HOT SPRINGS – Homecoming festivities took hold of the town of Hot Springs and did not let go for several hours on Thursday as the community gathered to support the high school and its athletic programs. Events included a parade, a rally in the park and games between classes on the high school football field.

As the volleyball and football team sat perched atop fire engines, floats constructed by students awaited the signal to head toward downtown Hot Springs. Members of the community came out to salute the teams and students as the parade made its way down Main Street.

Floats and fire engines adorned with athletes stopped near the city park and all participants dismounted their rides for the pep rally led by coaches and players. The football team was announced first, running through a human tunnel of volleyball players as Head Coach Jim Lawson called their names.
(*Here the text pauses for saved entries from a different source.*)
Relaxed point defects in Na3SbS4 (P-421c)

Each is one defect in a periodic cell, named by the atoms that it adds and removes. Nearby atoms may have rearranged, and its site needn't be the most stable one. Unless it was free, the lattice is the bulk crystal's, which may come from another functional.

One Na vacancy (Na47S64Sb16, charge -1), loosely relaxed in r2SCAN+rVV10:
127
Lattice="0 0 -14.5461 0 14.1345 -7.2731 14.1345 0 -7.2731" pbc="T T T"
Na 14.129 10.599 -26.012
Sb 14.12 14.122 -25.444
Na 10.604 14.128 -24.943
S 12.894 12.564 -24.181
S 11.816 9.077 -23.155
S 9.376 12.091 -23.153
Na 7.052 10.58 -22.376
Sb 10.606 3.561 -21.822
Na 7.07 7.101 -21.83
Na 14.046 7.057 -21.836
Sb 10.599 10.588 -21.836
Na 14.067 14.043 -21.782
Na 7.088 14.093 -21.829
Na 10.57 7.062 -21.32
Na 3.558 14.108 -21.346
Na 10.57 14.119 -21.274
S 12.111 4.808 -20.545
S 9.096 9.373 -20.509
S 5.032 11.804 -20.506
S 12.11 11.801 -20.514
S 8.545 5.869 -19.556
S 12.65 1.214 -19.51
S 5.547 8.304 -19.513
S 12.575 8.29 -19.488
S 1.5 12.925 -19.508
S 8.623 12.865 -19.47
Na 7.062 10.593 -18.713
Na 7.208 3.508 -18.647
Na 3.568 3.511 -18.184
Na 11.224 3.516 -18.171
Sb 7.054 7.068 -18.209
Sb 14.102 7.054 -18.207
Na 3.531 10.642 -18.187
Na 10.598 10.602 -18.192
Sb 7.093 14.11 -18.202
Na 3.516 7.047 -17.666
Na 10.583 7.029 -17.675
S 5.854 5.558 -16.878
S 1.215 8.572 -16.869
S 8.28 8.554 -16.87
S 5.843 12.631 -16.874
S 12.92 12.601 -16.855
S 8.294 1.418 -16.807
S 12.922 5.61 -16.792
S 4.778 2.023 -15.899
S 2.312 4.978 -15.892
S 9.404 4.974 -15.923
S 4.751 9.082 -15.887
S 11.807 9.094 -15.886
S 2.323 12.091 -15.889
S 9.375 12.104 -15.871
S 11.831 1.947 -15.8
Na 0.01 10.576 -15.103
Na 7.06 10.598 -15.096
Na 7.065 3.516 -15.048
Na 14.112 3.502 -15.039
Na 0.018 3.52 -14.902
Na 7.026 7.043 -14.553
Sb 3.536 10.593 -14.563
Sb 10.596 10.594 -14.558
Na 0.004 0 -14.532
Sb 3.561 3.507 -14.546
Sb 10.583 3.492 -14.542
Na 10.59 7.039 -14.06
Na 3.503 7.05 -14.075
S 2.053 2.221 -13.294
S 5.061 4.794 -13.296
S 9.057 2.32 -13.227
S 12.066 4.728 -13.208
S 2.043 9.376 -13.228
S 9.095 9.364 -13.243
S 5.042 11.815 -13.244
S 12.095 11.812 -13.232
S 1.444 5.912 -12.352
S 5.622 1.144 -12.319
S 12.627 8.281 -12.254
S 12.625 1.195 -12.216
S 8.516 5.831 -12.246
S 5.548 8.283 -12.239
S 1.493 12.891 -12.243
S 8.567 12.894 -12.249
Na 7.059 10.584 -11.469
Na 14.114 3.519 -11.375
Na 0.012 10.575 -11.45
Na 6.761 3.546 -11.338
Na 10.466 3.502 -10.915
Na 1.754 3.589 -10.919
Sb 7.064 7.089 -10.903
Sb 14.124 7.066 -10.915
Na 3.536 10.536 -10.922
Na 10.594 10.585 -10.919
Sb 0.003 14.111 -10.903
Sb 7.072 14.098 -10.9
Na 3.521 6.929 -10.451
Na 3.561 0.129 -10.437
Na 10.584 7.034 -10.412
Na 3.544 14.12 -10.4
Na 10.618 0.001 -10.343
S 8.273 1.499 -9.59
S 12.911 5.573 -9.577
S 1.224 8.551 -9.627
S 8.317 8.618 -9.636
S 5.837 12.578 -9.604
S 5.872 5.648 -9.501
S 1.202 1.323 -9.399
S 4.794 2.003 -8.561
S 11.83 2.056 -8.602
S 9.355 5.025 -8.62
S 4.74 9.064 -8.608
S 2.318 12.08 -8.615
S 2.273 5.06 -8.542
Na 0.005 10.581 -7.823
Na 7.08 3.543 -7.74
Na 7.059 0.021 -7.287
Sb 3.547 3.521 -7.289
Na 0.027 7.061 -7.281
Sb 3.536 10.579 -7.285
Na 3.521 0.005 -6.786
Na 3.547 7.049 -6.751
Na 10.615 0.019 -6.729
S 2.028 9.375 -5.953
S 2.05 2.32 -5.933
S 9.138 2.322 -5.931
S 5.034 4.742 -5.942
S 5.593 1.206 -4.952
S 1.489 5.84 -4.958
S 1.223 1.471 -2.3

Relaxed structures: IrCuAl2

In IrCuAl2, one Ir atom in 8 was replaced by Cd, Sb or Pb. All runs used one cell of 32 atoms, in which the atoms and the lattice relaxed.

Cd substituting for Ir in IrCuAl2 (Cmme), 1 in 8, relaxed in r2SCAN (VASP):
{"group": "Fmm2", "cell": {"a": 10.335, "b": 16.015, "c": 10.528}, "sites": [["Al", "4a", 0, 0, 0.2317], ["Al", "4a", 0, 0, 0.7124], ["Al", "8b", 0.25, 0.25, 0.212], ["Al", "8c", 0, 0.2472, 0.0338], ["Al", "8d", 0.2345, 0, 0.5378], ["Al", "16e", 0.1254, 0.1255, 0.376], ["Al", "16e", 0.1268, 0.1279, 0.8684], ["Cd", "4a", 0, 0, 0.9848], ["Cu", "16e", 0.1229, 0.1271, 0.6247], ["Cu", "16e", 0.1276, 0.1237, 0.1254], ["Ir", "4a", 0, 0, 0.4702], ["Ir", "8b", 0.25, 0.25, 0.4675], ["Ir", "8c", 0, 0.2466, 0.2783], ["Ir", "8d", 0.249, 0, 0.2818]]}

Cd substituting for Ir in IrCuAl2 (Cmme), 1 in 8, relaxed in PBEsol (VASP):
{"group": "Fmm2", "cell": {"a": 10.335, "b": 15.971, "c": 10.526}, "sites": [["Al", "4a", 0, 0, 0.2312], ["Al", "4a", 0, 0, 0.7118], ["Al", "8b", 0.25, 0.25, 0.2122], ["Al", "8c", 0, 0.2474, 0.034], ["Al", "8d", 0.2351, 0, 0.5375], ["Al", "16e", 0.1252, 0.1255, 0.376], ["Al", "16e", 0.1269, 0.1277, 0.8686], ["Cd", "4a", 0, 0, 0.9849], ["Cu", "16e", 0.123, 0.1271, 0.6247], ["Cu", "16e", 0.1274, 0.1238, 0.1256], ["Ir", "4a", 0, 0, 0.4703], ["Ir", "8b", 0.25, 0.25, 0.468], ["Ir", "8c", 0, 0.247, 0.2782], ["Ir", "8d", 0.249, 0, 0.2811]]}

Sb substituting for Ir in IrCuAl2 (Cmme), 1 in 8, relaxed in r2SCAN (VASP):
{"group": "Fmm2", "cell": {"a": 10.432, "b": 15.815, "c": 10.706}, "sites": [["Al", "4a", 0, 0, 0.2441], ["Al", "4a", 0, 0, 0.7144], ["Al", "8b", 0.25, 0.25, 0.2119], ["Al", "8c", 0, 0.2467, 0.0343], ["Al", "8d", 0.2332, 0, 0.5342], ["Al", "16e", 0.1252, 0.1252, 0.3766], ["Al", "16e", 0.1287, 0.1268, 0.8626], ["Cu", "16e", 0.123, 0.1271, 0.6228], ["Cu", "16e", 0.1293, 0.1242, 0.1299], ["Ir", "4a", 0, 0, 0.4758], ["Ir", "8b", 0.25, 0.25, 0.4674], ["Ir", "8c", 0, 0.2479, 0.2786], ["Ir", "8d", 0.2483, 0, 0.2744], ["Sb", "4a", 0, 0, 0.9968]]}

Sb substituting for Ir in IrCuAl2 (Cmme), 1 in 8, relaxed in PBEsol (VASP):
{"group": "Fmm2", "cell": {"a": 10.424, "b": 15.795, "c": 10.704}, "sites": [["Al", "4a", 0, 0, 0.2435], ["Al", "4a", 0, 0, 0.7134], ["Al", "8b", 0.25, 0.25, 0.2117], ["Al", "8c", 0, 0.2461, 0.0342], ["Al", "8d", 0.2333, 0, 0.5349], ["Al", "16e", 0.1252, 0.1253, 0.3768], ["Al", "16e", 0.1287, 0.1273, 0.8626], ["Cu", "16e", 0.1228, 0.1274, 0.6226], ["Cu", "16e", 0.1294, 0.1241, 0.1302], ["Ir", "4a", 0, 0, 0.4757], ["Ir", "8b", 0.25, 0.25, 0.4681], ["Ir", "8c", 0, 0.2477, 0.2776], ["Ir", "8d", 0.2488, 0, 0.2748], ["Sb", "4a", 0, 0, 0.996]]}

Pb substituting for Ir in IrCuAl2 (Cmme), 1 in 8, relaxed in r2SCAN (VASP):
{"group": "Fmm2", "cell": {"a": 10.483, "b": 15.827, "c": 10.698}, "sites": [["Al", "4a", 0, 0, 0.2441], ["Al", "4a", 0, 0, 0.7117], ["Al", "8b", 0.25, 0.25, 0.2129], ["Al", "8c", 0, 0.2469, 0.0329], ["Al", "8d", 0.2309, 0, 0.5353], ["Al", "16e", 0.1247, 0.1257, 0.377], ["Al", "16e", 0.1303, 0.1284, 0.8623], ["Cu", "16e", 0.1221, 0.1276, 0.6233], ["Cu", "16e", 0.131, 0.125, 0.1302], ["Ir", "4a", 0, 0, 0.4751], ["Ir", "8b", 0.25, 0.25, 0.4696], ["Ir", "8c", 0, 0.248, 0.2768], ["Ir", "8d", 0.2486, 0, 0.2749], ["Pb", "4a", 0, 0, 0.993]]}

Pb substituting for Ir in IrCuAl2 (Cmme), 1 in 8, relaxed in PBEsol (VASP):
{"group": "Fmm2", "cell": {"a": 10.475, "b": 15.805, "c": 10.695}, "sites": [["Al", "4a", 0, 0, 0.2432], ["Al", "4a", 0, 0, 0.7109], ["Al", "8b", 0.25, 0.25, 0.2128], ["Al", "8c", 0, 0.2464, 0.0329], ["Al", "8d", 0.2312, 0, 0.5359], ["Al", "16e", 0.1246, 0.1259, 0.3772], ["Al", "16e", 0.1303, 0.1288, 0.8623], ["Cu", "16e", 0.122, 0.1278, 0.6231], ["Cu", "16e", 0.1311, 0.1248, 0.1305], ["Ir", "4a", 0, 0, 0.4749], ["Ir", "8b", 0.25, 0.25, 0.4704], ["Ir", "8c", 0, 0.2478, 0.276], ["Ir", "8d", 0.2489, 0, 0.2753], ["Pb", "4a", 0, 0, 0.992]]}

Relaxed structures: TiTa4W5

Films of TiTa4W5 were cut with (110) or (101) faces. Each has the bulk's composition, and bare surfaces. Indices refer to the conventional cell of the ordered crystal (P4/mmm). On the cubic axes of the simpler crystal in which Ti and Ta aren't told apart, (110) is of the type {110} and (101) is of the type {510}. The in-plane lattice was held at the bulk's, and all atoms relaxed.

The (110) surface of TiTa4W5 (P4/mmm), 9.0 Å film, relaxed in r2SCAN:
40
Lattice="16.0381 0 0 0 4.5513 0 0 0 19.7829" pbc="T T F"
W 4.809 0 6.528
W 8.019 0 6.522
W 11.229 0 6.528
Ta 3.2 2.276 6.537
Ta 6.415 2.276 6.504
Ta 9.623 2.276 6.504
Ta 12.838 2.276 6.537
W 1.605 0 6.575
W 14.434 0 6.575
Ti 0 2.276 6.625
Ta 6.415 0 8.744
Ta 9.623 0 8.744
W 4.81 2.276 8.738
W 8.019 2.276 8.737
W 11.228 2.276 8.738
Ti 0 0 8.787
Ta 3.189 0 8.757
Ta 12.849 0 8.757
W 1.59 2.276 8.753
W 14.448 2.276 8.753
W 1.59 0 11.03
W 4.81 0 11.045
W 8.019 0 11.046
W 11.228 0 11.045
W 14.448 0 11.03
Ti 0 2.276 10.996
Ta 3.189 2.276 11.026
Ta 6.415 2.276 11.039
Ta 9.623 2.276 11.039
Ta 12.849 2.276 11.026
Ti 0 0 13.158
Ta 3.2 0 13.246
Ta 12.838 0 13.246
W 1.605 2.276 13.208
W 14.434 2.276 13.208
Ta 6.415 0 13.279
Ta 9.623 0 13.279
W 4.809 2.276 13.255
W 8.019 2.276 13.261
W 11.229 2.276 13.255

The (110) surface of TiTa4W5 (P4/mmm), 9.0 Å film, relaxed in PBEsol:
40
Lattice="15.953 0 0 0 4.522 0 0 0 19.7829" pbc="T T F"
W 7.976 0 6.545
Ta 3.18 2.261 6.55
Ta 6.381 2.261 6.517
Ta 9.572 2.261 6.517
Ta 12.773 2.261 6.55
W 1.59 0 6.608
W 4.782 0 6.552
W 11.171 0 6.552
W 14.363 0 6.608
Ti 0 2.261 6.638
Ta 6.381 0 8.75
Ta 9.572 0 8.75
W 4.783 2.261 8.744
W 7.976 2.261 8.743
W 11.17 2.261 8.744
Ti 0 0 8.788
Ta 3.172 0 8.764
Ta 12.781 0 8.764
W 1.575 2.261 8.76
W 14.378 2.261 8.76
W 1.575 0 11.023
W 4.783 0 11.038
W 7.976 0 11.04
W 11.17 0 11.038
W 14.378 0 11.023
Ti 0 2.261 10.994
Ta 3.172 2.261 11.019
Ta 6.381 2.261 11.033
Ta 9.572 2.261 11.033
Ta 12.781 2.261 11.019
Ti 0 0 13.145
Ta 3.18 0 13.233
Ta 12.773 0 13.233
W 1.59 2.261 13.175
W 4.782 2.261 13.231
W 7.976 2.261 13.238
W 11.171 2.261 13.231
W 14.363 2.261 13.175
Ta 6.381 0 13.266
Ta 9.572 0 13.266

The (101) surface of TiTa4W5 (P4/mmm), 9.4 Å film, relaxed in r2SCAN:
30
Lattice="16.3578 0 0 0 3.2183 0 0 0 21.7944" pbc="T T F"
Ta 9.326 0 6.615
W 1.764 1.609 6.673
W 4.236 1.609 7.133
Ta 12.669 0 7.276
Ti 15.905 0 7.722
W 7.53 1.609 7.685
W 10.686 1.609 8.31
Ta 2.534 0 8.571
Ta 5.659 0 8.94
W 13.915 1.609 8.923
Ta 8.793 0 9.617
W 0.602 1.609 9.627
Ta 11.991 0 10.204
W 3.82 1.609 10.331
Ti 15.095 0 10.897
W 6.916 1.609 10.897
W 10.011 1.609 11.463
Ta 1.841 0 11.591
Ta 5.038 0 12.177
W 13.23 1.609 12.168
Ta 8.172 0 12.854
W 16.274 1.609 12.871
Ta 11.297 0 13.223
W 3.145 1.609 13.484
Ti 14.284 0 14.072
W 6.301 1.609 14.11
Ta 1.163 0 14.518
W 9.595 1.609 14.662
W 12.068 1.609 15.122
Ta 4.505 0 15.179

The (101) surface of TiTa4W5 (P4/mmm), 9.4 Å film, relaxed in PBEsol:
30
Lattice="16.2703 0 0 0 3.1976 0 0 0 21.7944" pbc="T T F"
Ta 9.283 0 6.629
W 1.729 1.599 6.706
W 4.217 1.599 7.158
Ta 12.607 0 7.288
Ti 15.813 0 7.729
W 7.49 1.599 7.701
W 10.632 1.599 8.328
Ta 2.517 0 8.59
W 13.849 1.599 8.942
Ta 5.632 0 8.955
Ta 8.748 0 9.615
W 0.588 1.599 9.631
Ta 11.931 0 10.202
W 3.798 1.599 10.334
Ti 15.014 0 10.897
W 6.879 1.599 10.897
W 9.959 1.599 11.461
Ta 1.827 0 11.592
Ta 5.009 0 12.18
W 13.17 1.599 12.163
Ta 8.125 0 12.839
W 16.179 1.599 12.852
Ta 11.241 0 13.204
W 3.125 1.599 13.467
Ti 14.214 0 14.066
W 6.267 1.599 14.094
Ta 1.15 0 14.506
W 9.54 1.599 14.636
W 12.029 1.599 15.088
Ta 4.474 0 15.166
Relaxed structures: Pt3Ag

In Pt3Ag, every Pt atom was replaced by Ni or Cu. Each began in the structure of Pt3Ag, and the atoms and the lattice relaxed within its symmetry.

Pt3Ag (Pm-3m), relaxed in BLYP (Quantum ESPRESSO):
{"group": "Pm-3m", "cell": {"a": 4.085}, "sites": [["Ag", "1a", 0, 0, 0], ["Pt", "3c", 0, 0.5, 0.5]]}

Pt3Ag (Pm-3m), relaxed in OFR2 (VASP):
{"group": "Pm-3m", "cell": {"a": 3.948}, "sites": [["Ag", "1a", 0, 0, 0], ["Pt", "3c", 0, 0.5, 0.5]]}

Pt3Ag (Pm-3m), relaxed in N12-SX (VASP):
{"group": "Pm-3m", "cell": {"a": 3.963}, "sites": [["Ag", "1a", 0, 0, 0], ["Pt", "3c", 0, 0.5, 0.5]]}

Pt3Ag (Pm-3m), relaxed in HSE06 (VASP):
{"group": "Pm-3m", "cell": {"a": 3.961}, "sites": [["Ag", "1a", 0, 0, 0], ["Pt", "3c", 0, 0.5, 0.5]]}

Ni3Ag (Pm-3m), spin-polarized, relaxed in r2SCAN (VASP):
{"group": "Pm-3m", "cell": {"a": 3.651}, "sites": [["Ag", "1a", 0, 0, 0], ["Ni", "3c", 0, 0.5, 0.5]]}

Ni3Ag (Pm-3m), spin-polarized, relaxed in BLYP (Quantum ESPRESSO):
{"group": "Pm-3m", "cell": {"a": 3.762}, "sites": [["Ag", "1a", 0, 0, 0], ["Ni", "3c", 0, 0.5, 0.5]]}

Ni3Ag (Pm-3m), spin-polarized, relaxed in OFR2 (VASP):
{"group": "Pm-3m", "cell": {"a": 3.628}, "sites": [["Ag", "1a", 0, 0, 0], ["Ni", "3c", 0, 0.5, 0.5]]}

Cu3Ag (Pm-3m), relaxed in BLYP (Quantum ESPRESSO):
{"group": "Pm-3m", "cell": {"a": 3.858}, "sites": [["Ag", "1a", 0, 0, 0], ["Cu", "3c", 0, 0.5, 0.5]]}

Cu3Ag (Pm-3m), relaxed in N12-SX (VASP):
{"group": "Pm-3m", "cell": {"a": 3.755}, "sites": [["Ag", "1a", 0, 0, 0], ["Cu", "3c", 0, 0.5, 0.5]]}

Cu3Ag (Pm-3m), held on the lattice of Pt3Ag, relaxed in r2SCAN (VASP):
{"group": "Pm-3m", "cell": {"a": 3.972}, "sites": [["Ag", "1a", 0, 0, 0], ["Cu", "3c", 0, 0.5, 0.5]]}

Cu3Ag (Pm-3m), held on the lattice of Pt3Ag, relaxed in PBEsol (VASP):
{"group": "Pm-3m", "cell": {"a": 3.938}, "sites": [["Ag", "1a", 0, 0, 0], ["Cu", "3c", 0, 0.5, 0.5]]}

Cu3Ag (Pm-3m), held on the lattice of Pt3Ag, relaxed in BLYP (Quantum ESPRESSO):
{"group": "Pm-3m", "cell": {"a": 4.085}, "sites": [["Ag", "1a", 0, 0, 0], ["Cu", "3c", 0, 0.5, 0.5]]}

Cu3Ag (Pm-3m), held on the lattice of Pt3Ag, relaxed in OFR2 (VASP):
{"group": "Pm-3m", "cell": {"a": 3.948}, "sites": [["Ag", "1a", 0, 0, 0], ["Cu", "3c", 0, 0.5, 0.5]]}

Cu3Ag (Pm-3m), held on the lattice of Pt3Ag, relaxed in N12-SX (VASP):
{"group": "Pm-3m", "cell": {"a": 3.963}, "sites": [["Ag", "1a", 0, 0, 0], ["Cu", "3c", 0, 0.5, 0.5]]}

Cu3Ag (Pm-3m), held on the lattice of Pt3Ag, relaxed in HSE06 (VASP):
{"group": "Pm-3m", "cell": {"a": 3.961}, "sites": [["Ag", "1a", 0, 0, 0], ["Cu", "3c", 0, 0.5, 0.5]]}

Relaxed structures: SrS

In SrS, a fraction x of the S atoms was replaced by Se. Every composition used one cell of 8 atoms with 4 of these sites, and the atoms and the lattice relaxed.

Sr2SeS (P4/mmm), relaxed in PBEsol (VASP):
{"group": "P4/mmm", "cell": {"a": 4.309, "c": 6.095}, "sites": [["S", "1c", 0.5, 0.5, 0], ["Se", "1b", 0, 0, 0.5], ["Sr", "1a", 0, 0, 0], ["Sr", "1d", 0.5, 0.5, 0.5]]}

Relaxed structures: HfAgZn

Films of HfAgZn were cut with (001) or (100) faces. Each has the bulk's composition, and bare surfaces. Indices refer to the conventional cell of the ordered crystal (P4/nmm). The in-plane lattice was held at the bulk's, and all atoms relaxed.

The (001) surface of HfAgZn (P4/nmm), 10.7 Å film, relaxed in r2SCAN (VASP):
6
Lattice="3.1434 0 0 0 3.1434 0 0 0 21.5923" pbc="T T F"
Hf 1.572 0 6.55
Zn 0 1.572 8.301
Ag 1.572 0 9.861
Ag 0 1.572 11.731
Zn 1.572 0 13.292
Hf 0 1.572 15.042

The (001) surface of HfAgZn (P4/nmm), 10.7 Å film, relaxed in PBEsol (VASP):
6
Lattice="3.11 0 0 0 3.11 0 0 0 21.5923" pbc="T T F"
Hf 1.555 0 6.573
Zn 0 1.555 8.335
Ag 1.555 0 9.871
Ag 0 1.555 11.721
Zn 1.555 0 13.257
Hf 0 1.555 15.019

The (100) surface of HfAgZn (P4/nmm), 7.8 Å film, relaxed in r2SCAN (VASP):
15
Lattice="3.1434 0 0 0 10.7642 0 0 0 19.2194" pbc="T T F"
Zn 1.572 8.231 6.253
Ag 1.572 4.23 6.529
Hf 1.572 0.865 6.654
Ag 0 6.414 7.585
Zn 0 2.932 8.142
Hf 0 9.588 8.078
Hf 1.572 1.039 9.61
Ag 1.572 4.793 9.61
Zn 1.572 7.562 9.61
Zn 0 2.932 11.078
Hf 0 9.588 11.142
Ag 0 6.414 11.635
Hf 1.572 0.865 12.565
Ag 1.572 4.23 12.69
Zn 1.572 8.231 12.966

The (100) surface of HfAgZn (P4/nmm), 7.8 Å film, relaxed in PBEsol (VASP):
15
Lattice="3.11 0 0 0 10.7187 0 0 0 19.2194" pbc="T T F"
Zn 1.555 8.168 6.28
Ag 1.555 4.209 6.562
Hf 1.555 0.887 6.703
Ag 0 6.368 7.617
Hf 0 9.541 8.089
Zn 0 2.945 8.189
Hf 1.555 1.033 9.61
Ag 1.555 4.79 9.61
Zn 1.555 7.529 9.61
Zn 0 2.945 11.031
Hf 0 9.541 11.131
Ag 0 6.368 11.603
Hf 1.555 0.887 12.516
Ag 1.555 4.209 12.657
Zn 1.555 8.168 12.939
Relaxed structures: Y3Si4

In Y3Si4, one Si atom in 16 (next to 2 Si) was replaced by Ga or Ge. All runs used one cell of 28 atoms, in which the atoms and the lattice relaxed.

Ga substituting for Si (next to 2 Si) in Y3Si4 (Cmcm), 1 in 16, relaxed in PBEsol:
28
Lattice="-1.9672 5.2277 0 7.8677 -0.0004 0 -3.9339 0.0002 -13.5586" pbc="T T T"
Si -0.008 0.002 -13.553
Y -3.948 3.269 -12.247
Y 0.013 3.278 -12.245
Si -1.968 1.038 -12.146
Si 1.968 1.053 -12.129
Y 0.007 0.203 -10.169
Y 3.927 0.165 -10.169
Ga -1.973 2.529 -10.169
Si 1.969 2.501 -10.169
Si -1.968 1.038 -8.192
Si 1.968 1.053 -8.209
Y 0.013 3.278 -8.093
Y 3.92 3.269 -8.091
Si -0.008 0.002 -6.785
Si 3.941 0.004 -6.777
Y 1.967 1.946 -5.436
Y -1.966 1.954 -5.428
Si 0.002 4.175 -5.343
Si 3.932 4.176 -5.341
Si 0.001 2.728 -3.388
Si 3.934 2.728 -3.391
Y -1.967 5.041 -3.39
Y 1.967 5.041 -3.39
Y 1.967 1.953 -1.351
Si -0.001 4.176 -1.438
Si 3.936 4.175 -1.436
Y 5.901 1.946 -1.344
Si 0.007 0.005 -0.002

Ge substituting for Si (next to 2 Si) in Y3Si4 (Cmcm), 1 in 16, relaxed in PBEsol:
28
Lattice="-1.967 5.2153 0 7.8676 -0.0001 0 -3.9338 0.0001 -13.5831" pbc="T T T"
Y -3.943 3.274 -12.259
Y 0.008 3.28 -12.258
Si -1.966 1.041 -12.177
Si 1.966 1.06 -12.147
Y -0.005 0.225 -10.187
Y 3.939 0.203 -10.187
Si 1.969 2.517 -10.187
Ge -1.969 2.565 -10.187
Si -1.966 1.041 -8.197
Si 1.966 1.06 -8.228
Y 0.008 3.28 -8.117
Y 3.925 3.274 -8.116
Si -1.967 5.208 -6.779
Si 1.967 5.214 -6.785
Y 1.967 1.935 -5.451
Y -1.967 1.939 -5.447
Si 0.002 4.15 -5.349
Si 3.932 4.153 -5.35
Si 0 2.7 -3.395
Si 3.934 2.7 -3.396
Y -1.967 5.012 -3.397
Y 1.967 5.012 -3.395
Si -0.002 4.153 -1.442
Si 3.936 4.15 -1.442
Y 1.967 1.939 -1.345
Y 5.901 1.934 -1.341
Si -1.967 5.214 -0.007
Si 1.967 5.208 -0.012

Next through a similar tunnel except this time made up of the football players was the volleyball team. Head Coach Alisha Pablo summoned the players to the trailer/stage and proceeded to serenade the crowd with an original rap song.

Senior Alex Green of the volleyball team followed Coach Pablo with a contest between classes to see who had the loudest cheer. The senior class was the clear winner in the eyes of the judges. The junior class took home the title of best float.

The students then headed back to the high school football field for the culmination of the day’s events. The contests between the classes included a relay, powder-puff football, a pie-eating contest and the ever-popular tug-of-war competition.

The relay involved teams putting on football gear including pads, helmets, pants and jerseys over their existing clothes as fast as they could and sprinting to the other side of the field. Awaiting their arrival was a teammate who had to do the same thing as soon as the previous contestant had removed the cumbersome gear. The junior class came out victorious.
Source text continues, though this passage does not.